U.S. Democrats Introduce Bill to Revoke Cannabis Convictions on Federal Level

U.S. Capitol Hill police officers arrest protesters smoking marijuana on steps of the U.S. Capitol in Washington, U.S. April 24, 2017
U.S. Capitol Hill police officers arrest protesters smoking marijuana on steps of the U.S. Capitol in Washington, U.S. April 24, 2017. (Image via Reuters)

Yet in another effort to salvage their constituents from any further federal government crackdown, U.S. Democrats have introduced a bill on Wednesday to expunge marijuana convictions on a national level.

The news comes after incessant steps taken by Democrats to resist U.S. Attorney General Jeff Sessions’ attempt to curb the growing trend to legalize marijuana. Sessions rescinded an Obama-era policy that allowed states, where weed has already been legalized, to freely operate cannabis within their jurisdiction.

On Jan. 9 California’s Democrats introduced a similar bill, however, at a state level, aimed at expunging these convictions. On Jan. 13, a new bill has been introduced by the Democrats to protect states’ rights over marijuana

The Wednesday’s bill was introduced by Reps. Barbara Lee and Ro Khanna of California and sponsored by 12 House Democrats, Business Insider reported. 

Lee was the one behind California’s bill aimed at revoking convictions.

sessions, marijuana, bill
Rep. Barbara Lee of California addresses the Democratic National Convention in Charlotte, N.C., on Tuesday, Sept. 4, 2012. (Image via AP)

Meanwhile, the latest bill is a companion to Sen.
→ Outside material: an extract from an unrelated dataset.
DFT results

PET-OMat-S (machine-learned potential) gives Mn5Si (space group P-62m) an elastic tensor component C44 of 59.43 GPa, a Voigt-Reuss-Hill Poisson ratio ν_VRH of 0.304, a polycrystalline P-wave velocity of 5.430 km/s, a polycrystalline shear wave velocity of 2.880 km/s and a ΘD (elastic) of 430.8 K. DFT-PBEsol gives Cd substituting for In (site 1 of 2) in InBP2 (space group P3m1) (1 in 8) a ΔE_sub of -0.18 eV. MACE-MPA-0 (machine-learned potential) predicts that the Ti2MoAu (110) surface (space group P4/mmm) (6.8 Å thin film) has a surface formation energy of 1.86 J/m². DFT-r2SCAN gives Hf4NbZn5 (space group P4/mmm) an atomic volume of 17.3 Å³/atom. DFT-r2SCAN gives Ru substituting for Ge in chalcopyrite cadmium germanium arsenide (1 in every 8 substituted) a lattice parameter along the a axis of 5.969 Å, a c lattice constant of 11.27 Å, a mean dopant-site bond length (CN = 4) of 2.351 Å and a change in average atomic volume of -0.579 %. HSE06+D3(BJ) predicts that Hf3TaS2Te5Se (space group Pm) has a ΔHf of -1.08 eV per atom. HISS gives the Rb2CaZn2Se4 (010) surface (space group C2/m) (6.2 Å thin film) an ionization energy of 4.26 eV. TPSSh predicts that Ag4Bi2Sb2TeSe7 (space group P1) (middle pair) (remark: doubtful: it includes the strain energy of another functional's geometry) has an energy change ΔE on forming the pair from isolated defects of 0.016 eV.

Cory Booker’s Marijuana Justice Act, introduced in the Senate last year, which removes marijuana from the federal government’s list of controlled dangerous substances.

Lee said the legislation is:

“A bold proposal to reverse decades of discriminatory drug enforcement and to bring federal marijuana policy in line with the wishes of the American people.”

In addition to removing marijuana from the Controlled Substances Act list, the bill suggests going a step further to provide “restorative justice” to communities disproportionately affected by marijuana arrests and convictions and create an “inclusive industry from the ground up,” Lee said in a Wednesday afternoon call with reporters.

The bill also proposed a layout to bring about $500 million in community reinvestment
The bill also proposed a layout to bring about $500 million in community reinvestment. (Image via Reuters)

Bill to Bring money to Communities  

The bill also proposed a layout to bring about $500 million in community reinvestment and to focus on job training for the burgeoning marijuana industry.

How will this happen?

This will be possible by cutting federal funding for law enforcement and prison construction in states found to disproportionately arrest or convict low-income residents or people of color for marijuana offenses.

The money from these cuts would contribute to the community reinvestment fund, the bill recommended.

On Jan. 1, California became the largest U.S. state to legalize recreational marijuana. Soon after California’s legalization, Sessions annulled the Obama-era rule also known as the Cole Memo.